Breach: A Girl Recovering From Self-Hate Seeks To Find Love Within

Victory Gardens Theater Presents
BREACH: a manifesto on race in America through the eyes
of a Black girl recovering from self-hate
By Antoinette Nwandu
Directed by Lisa Portes
February 9 – March 11, 2018
There is an adage that states one must learn to love oneself before loving someone else; but what happens when you are the one plagued with so much self-hatred you don’t even know what love is? What happens when you have a hatred that is so deep-rooted that you are incapable of looking in the mirror and liking what is looking back? A person who has a multitude of prejudices against his/her own race can become delusional to the absolute truth of what life means.
In playwright Antoinette Nwandu’s “love letter to Black women” comedy-drama “Breach,” she explores gender and race in America through the eyes of a young Black girl recovering from self-hatred. Her dynamic storytelling proceeds her stellar work in “Pass Over,” a mashup of “Waiting for God” and the biblical Exodus story in a modern urban setting.
Margaret (Caren Blackmore), the protagonist of the play, is in a fizzling relationship and has a dead-end job that allows her to teach classes at her local college. She has been raised by her sassy Aunt Sylvia (Linda Bright Clay) who had unknowingly embedded hate within Margaret’s heart on how she views the Black men in her life starting with her father who abandoned her when she was a young child. Fast-forwarding into the future, the young, intelligent, and effervescent Margaret is caught up in a love triangle with two men vying for her heart.
Nate (Keith D. Gallagher), her MBA Finance White boyfriend of many years who loves to drink $7,000 bottles of champagne and spoil her with shiny trinkets, is a workaholic who is on the fast track of retiring by 30 if the numbers are right.
Then there’s Rasheed (Al’Jaleel McGhee), who is the total opposite of Nate. He is a young African American guy who was once in prison who has climbed his way out from his past to become department head who just so happens to be Margaret’s new boss. Rasheed and Margaret’s relationship starts off extremely combative, which makes her self-hate more challenging in more ways than one. However, Margaret finds herself attracted to Rasheed, and afterward, she is unexpectedly having his child. Rasheed is a man she never even considered giving the time of day due to her thoughts about Black men.
Director Lisa Portes engaged us with this profound content on self-hatred and how it can affect one’s life. However, she inserted in lots of humor with the quick-witted actress Karen Rodriguez (Carolina), who played the pregnant cleaning lady at Margaret’s office who stole the performance in every scene, which was the right mixture to help us intake Margaret’s self-hate.
With the help of Carolina and Sylvia, we ultimately get a chance to see a gradual change in Margaret. Her change can be seen during one scene where she discarded her over-the-top wig she once wore to be more attractive and acceptable. Margaret finally seems to have embraced her natural coils of hair and has learned what is important in life. (Note: hair is symbolic in Margaret’s self-discovery of learning how to love herself indefinitely.)

TASK ITEM:
List every performer named in the review of "Breach," and give the character each one plays.

RECORDS SHOWN:
First-principles data

r2SCAN+rVV10 predicts that CuBe2GaTe4 (No. 31) has a magnetic moment of 0.00 μB per atom.
r2SCAN predicts that Hf16Ni31HgAl16 (No. 119) has a magnetic moment of 0.00 μB per atom.
r2SCAN predicts that Hf5As4 (I4/m) has a magnetic moment of 0.00 μB per atom.
r2SCAN+U predicts that LaV15F48 (No. 2) has a magnetic moment of 0.47 μB per atom.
Simulation summary

scalar-relativistic ωB97M-V run on isolated Sc⁰–Rh⁰ atom pair, CM-frame energies, classical scattering off the repulsive wall of the lowest electronic state found (remark: not checked against measurements) finished: σ_m at 100 eV = 3.66 Å², σ_m at 300 eV = 2.37 Å², σ_m at 1000 eV = 1.34 Å², σ_m at 3000 eV = 0.679 Å²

EXERCISE RESULT:
The performers named are Caren Blackmore, who plays Margaret; Linda Bright Clay, who plays Aunt Sylvia; Keith D. Gallagher, who plays Nate; Al’Jaleel McGhee, who plays Rasheed; and Karen Rodriguez, who plays Carolina.